The 1950s adaptations provide examples of:

  • Accidental Misnaming: When Gloria compliments Vera on her latest performance in Mary of Scotland, Vera points out that was Helen Hayes.
  • Black Comedy: Beau's death, falling off the Matterhorn while taking Mame's picture.
  • Camera Fiend: Beau shows a few signs of this, given that most of his scenes involve him taking at least one picture.
  • Cordon Bleugh Chef: Doris Upson serves seafood with peanut butter, and her husband prepares overly sweet daiquiris with honey.

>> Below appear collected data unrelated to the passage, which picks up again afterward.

Task: estimate the r2SCAN+rVV10//rev-vdW-DF2 result for the reaction SiHI3* → SiI3* + H* on Si-terminated IrSi(011) (axes b < a < c) (remark: the same calculation in rev-vdW-DF2 missed its lab check; the path may rise further; it probably has a faster way to split; only an estimate, as no saddle converged; a reactant or product has no intact minimum; further bonds break past the saddle).
Answer: energy of the activated complex relative to the reactant in the gas phase -1.02 eV

Task: estimate the RPBE ΔSCF on r2SCAN+rVV10 geometries result for an O atom (bonded to Ru) of intact adsorbed RuO4 on bare W(110) (coverage 0.88 per nm²) (remark: its lab check passed, but had no case like this; partly dissociated, with a bond stretched by over 18%; at best metastable, as a reacted form is lower; a charge-transfer final state, so the main line may lie higher).
Answer: O 1s core-electron binding energy (CEBE) from EF on a scale anchored to one measured line 530.07 eV

Q: What does HSE06 give for Ge on Al's site next to interstitial H in α-Al2O3 in R-3c (charge +1, spin 1/2, about C1 symmetry, nucleus: Ge with 5 O at 1.82 to 2.14 Å, part of the defect and with the most spin) (remark: this charge is never the stable one; the isotropic part lacks core polarization)?
A: The ⁷³Ge isotropic HF parameter a is -1413 MHz and the anisotropic ⁷³Ge hyperfine coupling constant b (A∥ = a + 2b) is -7.65 MHz.

Q: What does r2SCAN+rVV10 give for the reaction [C4H9S]* + Mo(MeCp)(CO)2(NO) → [C4H9S]Mo(MeCp)(CO)(NO)* + CO (Mo(MeCp)(CO)2(NO) = dicarbonyl(methylcyclopentadienyl)(nitrosyl)molybdenum) at a full inhibitor layer of butanethiol (bound by BuSH → C4H9S* + ½ H2; 5.6 per nm²), less one molecule per cell, on bare TiN(100) surface (1.78 nm² cell) (remark: an unconfirmed saddle; other bonds change too; the reference layer relaxed to a lower form)?
A: The Bader charge of the reacting S atom at the transition state is -0.56 e, the Bader charge of the reacting Mo atom at the transition state is 1.64 e and the Bader charge of the reacting C atom at the transition state is 0.96 e.

Task: estimate the CCSD(T)//ωB97X-D3(BJ) result for the F-loss channel forming C2H3⁻ in DEA to gaseous C2H3F (parent molecule: fluoroethylene) (remark: not checked against measurements).
Answer: thermochemical reaction threshold ΔE(0 K) 4.61 eV

Q: What does r²SCAN give for a Zn atom (neighbours O at 1.92, 2.00 and 2.01 Å; H at 1.75 Å; nearest metal In at 2.96 Å; 1.75 Å from the defect) at interstitial H (charge -1; as H on metal; nearest metals Zn at 1.7 Å, In at 2.1 Å, Zn at 2.9 Å, Ga at 3.0 Å and In at 3.2 Å) in amorphous InGaZnO4 (remark: such values missed their lab check; a learned potential made the glass; usually not the lowest form at this charge; includes a lasting rearrangement of the glass; the sign means little, as η is near 1)?
A: The ⁶⁷Zn quadrupole coupling C_Q (eQV_zz/h) is 27.1 MHz and the η (EFG) is 1.

Q: What does r²SCAN give for substitutional Cl on the Al site at the Σ3 (112)[1-10] symmetric tilt grain boundary of CsCl-type NiAl (substituting for Al 3.6 Å from the boundary plane, one solute atom per 0.80 nm²) (remark: not checked against measurements)?
A: The ΔE_seg from a substitutional site in bulk NiAl (negative = attractive) is -0.03 eV.

Q: What does ωB97M-V//ωB97X-D3(BJ) give for the gas-phase dissociation PH2(SiH3)⁻ → PH(SiH3)⁻ + H (remark: not checked against measurements; the ion is at best metastable)?
A: The D(0 K) is 1.00 eV.

Task: estimate the r2SCAN+rVV10 result for a free-standing (011) film of 8 cation layers cut from polar orthorhombic (Pca21) HfO2 (polar axis c, with 1 × (O added as a peroxide) on each face per 37 Å² cell) (remark: not checked against measurements; it may have no barrier to the lower form; only metastable).
Answer: average bond length of 3-fold coordinated O at the negative polar surface 2.12 Å, mean Bader charge on O atoms coordinated to 3 cations on the negatively poled surface -1.31 e, mean bond length of peroxide O bound to 2 cations (at the polarization's negative face) 2.18 Å and mean Bader charge of peroxide O bound to 2 cations (at the polarization's negative face) -0.68 e

Q: What does PBE0-D3(BJ)//ωB97X-D3(BJ) give for the gas-phase dissociative electron attachment e⁻ + SiBr(NMe2)2 → Si(NMe2)2 + Br⁻ (remark: not checked against measurements)?
A: The thermochemical reaction threshold ΔE(0 K) is -0.85 eV.

Task: estimate the rev-vdW-DF2//r2SCAN+rVV10 result for the reaction O-AlMeCl* + H2O + H2O → O-AlCl(OH)* + CH4 + H2O (co-reactant's ligand exchange; following O-H* + AlMe2Cl → O-AlMeCl* + CH4; the grafted Al is bonded to one O and one OH of the surface) on hydroxylated (101) surface of α-cristobalite SiO2, 4.9 OH nm⁻², all single silanols (1.63 nm² cell) (remark: r2SCAN+rVV10 missed its lab check on barriers).
Answer: activation barrier from the adsorbed state 1.00 eV, ETS relative to separated reactants -0.60 eV, reverse reaction barrier relative to the adsorbed product state 1.70 eV and energetic span δE, max(Ej − Ei) with state j after state i, desorption included 1.61 eV

Q: What does ωB97M-V//ωB97X-D3(BJ) give for IrOF4⁻(g) → IrOF3(g) + F⁻(g) (remark: not checked against measurements)?
A: The D(0 K) is 3.81 eV.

  • Foreign Queasine: At one point, Mame serves the Upsons pickled rattlesnake. Though they actually liked it before she told them what it was.
  • Here We Go Again!: The end scene of the 1958 movie has this vibe, with Auntie Mame dramatically declaring her plans to broaden her great-nephew's horizons.
  • Hollywood Costuming: The first film had the characters dressed in styles much closer to then-current ('50s) dress than the '20s and '30s.
  • Idiosyncratic Wipe: The 1958 movie uses stage-like scene transitions. As a scene ends, all the lights fade except for a spotlight which is left on Mame.
  • I Need a Freaking Drink: The reaction of Mame and her friends to Gloria's anecdotes is to grab something strong from the bar. After the ping pong story, Vera even hands Mame a new drink like she was reloading an artillery gun.
  • Jerkass Has a Point: Babcock's right in that a school where one class involves the kids all being naked and apparently re-enacting fish mating probably isn't a suitable place for Patrick... or any child... ever. Mame's pause after Patrick finishes explaining "Fish Family" implies even she wasn't prepared for that response.
  • Order Versus Chaos: A major theme of the movie and the play is the contrast between the chaos represented by Mame and the order represented by Babcock. In the end, Patrick manages to find a happy medium.
  • Politically Incorrect Villain: On top of all their other faults, the Upsons are anti-Semites, to the point of getting outraged at the thought of a shelter for refugee Jewish children being built near their housenote 
  • Pretty in Mink: Several furs are worn, such as Mame loaning Agnes a brown mink wrap, and Gloria Upson wearing a sheared fur jacket in her first scene and later a white mink stole.
  • Pun: The Upsons' property is called Upson Downs (ups and downs).
  • She Cleans Up Nicely: Mame's mousy secretary Agnes Gooch looked rather fetching in the black velvet evening dress Mame has her wear.
  • Sleep Mask: Auntie Mame is wearing one when Patrick bursts into her room to show her his new toy airplane.
  • Southern Gentleman: Beau is a somewhat more open, personal variant.
  • T-Word Euphemism: In the 1958 film.
    "What's that, Auntie Mame?"
    "That's a B, dear. The first letter in a seven-letter word that means your late father."